Problem requirements:
Please transcribe the data that follows exactly, from its first line through the line that contains "orthorhombic MgLu₂Se₄ in".

Entries shown:
Calculated properties

Within PBE, hexagonal Pt₂LaB in P6₂22, #180 is found to have a density of 12.49 g/cm³, an energy above competing phases of -12 meV/atom, a cohesive energy of 6.31 eV/atom and a states at Fermi level of 0.28 per eV per atom.
orthorhombic MgLu₂Se₄ in Imma, #74 was studied in r²SCAN+rVV10, where its bulk modulus equals 55 GPa.
Within HSE06, cubic TiSiO₄ (titanium orthosilicate) in F4̄3m, #216 is found to have a calculated band gap of 5.94 eV.
rhombohedral FeCoO₃ in R3̄, #148 was studied in r²SCAN+rVV10, where its volume equals 9.2 Å³/atom.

DFT results

With GGA-PBEsol, we obtain for a (010) slab of WMn in Cmmm, no. 65 (6.4 Å thin film) an average nearest-neighbor distance of 2.529 Å, a slab thickness d between the centres of the outermost atoms of 4.282 Å and a minimum atomic pair distance r$_{min}$ of 2.504 Å.
With GGA-PBE, we obtain for the (001) surface of ZrTa2C3 in Immm (4.8 Å film) an average nearest-neighbor distance of 2.218 Å, a slab thickness d between the centres of the outermost atoms of 3.341 Å and a minimum atomic pair distance r$_{min}$ of 2.153 Å.
Calculations on a (11$\bar{2}$0) slab of In$_{2}$NAs in P3m1, no. 156 (5.8 Å thin film) with GGA-PBEsol yield an average nearest-neighbor distance of 2.241 Å, a slab thickness d between the centres of the outermost atoms of 4.849 Å and a minimum atomic pair distance r$_{min}$ of 2.075 Å.
Calculations on a (001) slab of ScGaO$_{3}$ in C2/m, no. 12 (5.9 Å thin film) with GGA-PBE yield an average nearest-neighbor distance of 1.882 Å, a slab thickness d between the centres of the outermost atoms of 4.604 Å and a minimum atomic pair distance r$_{min}$ of 1.808 Å.
Calculations on a (010) slab of ZrTa$_{3}$C$_{4}$ in P2$_{1}$/m, no. 11 (4.8 Å thin film) with GGA-PBE yield an average nearest-neighbor distance of 2.179 Å, a slab thickness d between the centres of the outermost atoms of 3.267 Å and a minimum atomic pair distance r$_{min}$ of 2.113 Å.
Calculations on a (10$\bar{1}$0) slab of ScInN$_{2}$ in R$\bar{3}$m, no. 166 (3.8 Å thin film) with GGA-PBEsol yield an average nearest-neighbor distance of 2.121 Å, a slab thickness d between the centres of the outermost atoms of 2.380 Å and a minimum atomic pair distance r$_{min}$ of 2.051 Å.
With PBE+D3(BJ), we obtain for a sheet of 2H-tantalum disulfide (1-layer) an average nearest-neighbor distance of 2.472 Å, a vertical distance between the top and bottom atoms of 3.135 Å and an a-axis lattice constant of 3.311 Å.
Calculations on a (001) slab of Mn$_{2}$Fe$_{3}$ in Fmmm, no. 69 (9.9 Å thin film) with GGA-PBEsol yield an average nearest-neighbor distance of 2.385 Å, a slab thickness d between the centres of the outermost atoms of 7.851 Å and a minimum atomic pair distance r$_{min}$ of 2.383 Å.
Calculations on a (11$\bar{2}$0) slab of CaGaAl$_{2}$As in P3m1, no. 156 (6.3 Å thin film) with GGA-PBE yield an average nearest-neighbor distance of 2.683 Å, a slab thickness d between the centres of the outermost atoms of 5.079 Å and a minimum atomic pair distance r$_{min}$ of 2.548 Å.
With GGA-PBEsol, we obtain for a (010) slab of PdAg$_{2}$ZnAl$_{4}$ in Amm2, no. 38 (7.4 Å thin film) an average nearest-neighbor distance of 2.583 Å, a slab thickness d between the centres of the outermost atoms of 5.987 Å and a minimum atomic pair distance r$_{min}$ of 2.492 Å.
With GGA-PBEsol, we obtain for a (11$\bar{2}$0) slab of CuZnO$_{2}$ in P3m1, no. 156 (9.6 Å thin film) an average nearest-neighbor distance of 1.894 Å, a slab thickness d between the centres of the outermost atoms of 8.158 Å and a minimum atomic pair distance r$_{min}$ of 1.821 Å.
With GGA-PBEsol, we obtain for the (110) surface of Li2ZnGe in F-43m (8.6 Å film) an average nearest-neighbor distance of 2.556 Å, a slab thickness d between the centres of the outermost atoms of 7.675 Å and a minimum atomic pair distance r$_{min}$ of 2.488 Å.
Ca3P2 in Ia-3, Na on Ca's site by the study of a defect (r2SCAN, against HSE06's band edges, with one trapped carrier's self-interaction removed) -> mid-gap defect formation energy in the most favourable chemical-potential limit 1.25 eV
TcIn30TlO32 in #99 by r2SCAN meta-GGA -> crystal density 6.03 g/cm3, E_hull (compound itself excluded from the hull) 56 meV atom⁻¹, cohesive energy E_c 4.17 eV per atom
Simulation summary

[HSE06] Al₃AsP₂ (space group I4̄m2): theoretical band gap = 2.23 eV
[HSE06@PBE] BaBiCl₈La (space group C2), uniaxially strained by -1% along [010]: theoretical band gap = 4.51 eV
Computed values

## Ge1 Pt4 Si2 Sn1 Zr4 (Pm, no. 6)
hybrid DFT (HSE06) results
mean nearest-neighbour (NN) distance of germanium for a coordination number of 4: 2.678 Å
mean nearest-neighbour (NN) distance of tin for a coordination number of 4: 2.721 Å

Calculated properties

Q: What does DFT-PBE give for GeSi2O6 (C222, no. 21)?
A: The cell parameter a is 5.162 Å, the lattice parameter b is 9.096 Å, the unit-cell parameter c is 5.693 Å, the ρ is 2.793 g cm⁻³, the avg. NN distance r_NN is 1.636 Å and the minimum first-shell coordination distance d_min of Ge is 1.744 Å.

Task: estimate the DFT-PBEsol result for ordered Sn0.5Ge0.5O2 (Pmn21, no. 31) (uniaxial [100] strain of -2%).
Answer: cell parameter a 3.004 Å, lattice parameter b 9.299 Å, unit-cell parameter c 4.609 Å, ρ 6.587 g cm⁻³, avg. NN distance r_NN 1.942 Å and minimum first-shell coordination distance d_min of Sn 2.017 Å

Task: estimate the DFT-PBE result for Y3Si6N11 (P4bm) (+2% uniaxial strain along [001]).
Answer: cell parameter a 9.934 Å, unit-cell parameter c 4.986 Å, ρ 3.978 g cm⁻³, avg. NN distance r_NN 1.826 Å, minimum first-shell coordination distance d_min of N 1.689 Å and maximum first-shell bond length around nitrogen 1.782 Å

In experiments on GaN5O14 (I-4), a = 9.277, c = 6.115 Å (single crystal, 298 K, single-crystal X-ray diffraction).
Task: estimate the r²SCAN+D3(BJ) result for GaN5O14 (I-4).
Answer: cell parameter a 9.183 Å, unit-cell parameter c 5.752 Å, ρ 2.490 g cm⁻³, avg. NN distance r_NN 1.266 Å, minimum first-shell coordination distance d_min of Ga 1.882 Å and maximum first-shell bond length around gallium 1.882 Å

Q: What does DFT-PBEsol give for MnCoAsCl (P3m1, no. 156) (P = 4 GPa)?
A: The cell parameter a is 3.299 Å, the unit-cell parameter c is 5.946 Å, the ρ is 6.646 g cm⁻³ and the avg. NN distance r_NN is 2.356 Å.

When MoP2 (C2/m) is measured, c = 7.472 Å (X-ray diffraction, on the paper's own axes).
Task: estimate the DFT-PBEsol result for MoP2 (C2/m).
Answer: cell parameter a 8.448 Å, lattice parameter b 3.128 Å, unit-cell parameter c 7.452 Å, ρ 6.102 g cm⁻³, avg. NN distance r_NN 2.383 Å and angle β between the conventional lattice vectors a and c 119.2 deg

Experiment gives CuRh2Se4 (spinel, Fd-3m) at ambient pressure a = 10.263 Å.
Task: estimate the DFT-r2SCAN result for copper rhodium selenide (CuRh2Se4) (Fd-3m, no. 227) (P = 5 GPa).
Answer: cell parameter a 10.16 Å, ρ 7.421 g cm⁻³, avg. NN distance r_NN 2.374 Å, minimum first-shell coordination distance d_min of Rh 2.461 Å, maximum first-shell bond length around rhodium 2.461 Å and relative change in volume ΔV/V_0 -4.348 %

Q: What does DFT-r2SCAN give for AgCuPdAl intermetallic (F-43m, no. 216)?
A: The cell parameter a is 6.115 Å, the ρ is 8.854 g cm⁻³ and the avg. NN distance r_NN is 2.648 Å.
Computed values

Formula, Symmetry, Method, Remark, Result
Lu2S2Te, Immm, PBEsol, doubtful, "lattice thermal conductivity (κxx + κyy + κzz)/3 at 300 K 3.429 W/(m·K); isotopically pure lattice thermal conductivity κ_pure at 300 K, averaged over x, y and z 3.449 W/(m·K)"
InTl2Cs3O6, "C2/m, monoclinic", r²SCAN, -, unit cell dimension a 6.072 Å; unit-cell parameter b 10.52 Å; unit-cell parameter c 7.005 Å; calculated density 7.891 g/cm3; mean nearest-neighbour distance 2.452 Å; lattice angle β of the conventional cell 106.8 °
AlCuNiSr, "R3m, rhombohedral", HSE06, -, calculated energy gap 0.00 eV
Fr2MoOI5, I4mm, HISS, not the ground state; without LO-TO splitting, highest optical phonon frequency at Γ 1064 cm-1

First-principles data

Calculations on Cu3Mn2O6 (C2/m) with r2SCAN+rVV10 yield a ΔEf of -1.3 eV/atom.

Calculations on Ag2AsRb (P4/nmm) with r²SCAN yield a ΔEf of -0.3 eV/atom.

Calculations on Lu3O7Ta (C2221) with r2SCANh yield a ΔEf of -3.7 eV/atom.

Calculations on AlHO2 (Pmn21) with GGA-PBE yield a ΔEf of -2.2 eV/atom. When AlHO2 (boehmite, Cmcm) is measured, the formation enthalpy is -985.3 kJ/mol (298.15 K).

With r2SCAN+U, we obtain for Cl2Mn (I-42d) a ΔEf of -1.6 eV/atom. Experiment gives Cl2Mn (R-3m) a formation enthalpy of -112 kcal/mol.

Calculations on Co9H4Ni7 (R3m) with r²SCAN yield a ΔEf of 0.0 eV/atom.

Calculations on CsS2Sb (C2/c) with r²SCAN yield a ΔEf of -0.9 eV/atom.

With HSE06+D3, we obtain for I10Nb4O5 (C2) a ΔEf of -1.3 eV/atom.

Calculations on Br4HgRb2 (P21) with r2SCAN+rVV10 yield a ΔEf of -1.4 eV/atom.

With GGA-PBE, we obtain for LiNa7Te (P4/nmm) a ΔEf of -0.3 eV/atom.

Calculations on As2Mg2Mn (P-3m1) with r²SCAN yield a ΔEf of -0.6 eV/atom.

With r2SCAN+U, we obtain for γ-Ag2O4W a ΔEf of -1.3 eV/atom. In the lab, Ag2O4W (phase not stated) shows a formation enthalpy of -221.2 kcal/mol, or -1.37 eV/atom (298 K).

With r2SCAN+U+rVV10, we obtain for AsCrO4 (I41md) a ΔEf of -1.8 eV/atom. In experiments on AsCrO4 (phase not stated), the formation enthalpy is -1062.1 kJ/mol (298.15 K).

With r2SCAN+rVV10, we obtain for ClNNb (P21/m) a ΔEf of -1.4 eV/atom.

Calculations on AgAsLi2 (P63mc) with r²SCAN yield a ΔEf of -0.5 eV/atom.

With r2SCAN+rVV10, we obtain for LaLiO2 (I41/amd) a ΔEf of -2.9 eV/atom.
Calculated properties

At the r2SCAN level, CuGaSiO4 [#9] shows an atomic volume of 11.3 Å3/atom.
In the lab, unstrained AlSb (F-43m) shows a highest zone-centre phonon of 319 cm⁻¹ (infrared reststrahlen reflectivity). According to PBE, AlSb (aluminum antimonide) [#63] (uniaxial [010] strain of +3%, laterally clamped) (remark: without LO-TO splitting) has an ω_max(Γ) of 239 cm⁻¹.
In the lab, YPtSb (F-43m) shows a band gap of 0.16 eV (high-temperature resistivity). According to GW (G₀W₀@PBE), YPtSb [F-43m] has a calculated minimum direct band gap of 0.684 eV.
According to r2SCAN+rVV10, ordered SnS0.5Se0.5 [#38] has an orientationally averaged effective hole mass (harmonic average) of 0.106 m₀.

Calculated properties

Compound & Space group & System & expt. & Theory & Remark & Result \\
\hline
Zr3S4Se2 & - & neutral Zr monovacancy (site 2 of 2) in a sheet, 27-atom supercell & - & MS2 & doubtful: the moment doesn't fit the electron count, so bands are partly filled on this k-mesh & cell spin magnetic moment 1.538 μ_B; largest local spin magnetic moment μ_spin 0.311 μ_B \\
trigonal WMoAl10 & P312, No. 149 & neutral W antisite on the Al site (site 5 of 5), 36-atom cell, chemical potentials of the pure elements & - & DFT-LDA & doubtful: it includes the strain energy of another functional's geometry & energy of formation 1.12 eV \\
chalcopyrite AgGaS2 & I-42d & (110) surface, 4.1 Å film & - & PBE0@PBE & - & electron affinity 3.12 eV \\
hexagonal ZrTiN2(11-20) surface & P-6m2, No. 187 & 6.1 Å slab & - & DFT-LDA & doubtful: it includes the strain energy of another functional's geometry & γ_surf 2.83 J/m2 \\
orthorhombic CoPd2Ni & Pmm2, No. 25 & - & - & EAM (force field) & - & lowest Γ-point phonon frequency excluding acoustic modes (imaginary reported as negative) 107.0 cm^-1 \\
rhombohedral SiGe & R3m, No. 160 & As atom occupying a Ge lattice site (site 3 of 5), substituted fraction x = 1/20 & - & r2SCAN meta-GGA & doubtful: it includes the strain energy of another functional's geometry & substitutional energy 0.53 eV \\
rhombohedral CdHgSSe & R3m, No. 160 & - & - & HSEsol & - & calculated widest DOS gap near the Fermi level E_F 0.664 eV; calculated energy of the lowest unoccupied state relative to the highest occupied state 0.664 eV \\
KIn2Ga2 & I4/mmm & Al substituting for Ga, 25% Al & - & DFT-LDA & - & D(E) averaged from about 0.4 eV below to about 0.4 eV above E_F 0.317 states/eV per atom \\
Ba2BiTaO6 & C2/m & - & - & DFT (PBE) & - & E_f -2.57 eV per atom \\
monoclinic Sn2ZnO3(1 0 0) surface & C2/m, No. 12 & 13.3 Å slab & - & r2SCAN meta-GGA & - & mean nearest-neighbor separation 2.066 Å; slab thickness between the outermost nuclei 11.88 Å; smallest interatomic separation 1.968 Å \\
hexagonal TaNbN2(11-20) surface & P-6m2, No. 187 & 4.4 Å slab & - & vdW-DF-cx & - & vacuum work function 3.67 eV \\
cubic Ca4Te3Se & Pm-3m, No. 221 & - & - & PET-MAD-S 1.6 (machine-learned potential) & - & average volume per atom 31.0 Å³/atom \\
Zr2CSn MAX phase & - & neutral C monovacancy, 32-atom cell, chemical potentials of the pure elements & - & DFT (PBEsol) & - & energy of formation 3.09 eV \\
ThCr2Si2-type LaCo2P2(1 0 1) surface & - & 10.6 Å slab & - & DFT (PBEsol) & - & mean nearest-neighbor separation 2.321 Å; slab thickness between the outermost nuclei 9.491 Å; smallest interatomic separation 2.114 Å \\
WMo2S4Se2 & - & sheet & - & rSCAN & - & ionisation energy 5.85 eV \\
BN & Fmm2 & sheet, 1 layer & BN (cubic, F-43m): electron affinity -0.3 eV & DFT (PBE) & - & electron affinity 1.21 eV \\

Task answer:
Calculated properties

Within PBE, hexagonal Pt₂LaB in P6₂22, #180 is found to have a density of 12.49 g/cm³, an energy above competing phases of -12 meV/atom, a cohesive energy of 6.31 eV/atom and a states at Fermi level of 0.28 per eV per atom.
orthorhombic MgLu₂Se₄ in Imma, #74 was studied in r²SCAN+rVV10, where its bulk modulus equals 55 GPa.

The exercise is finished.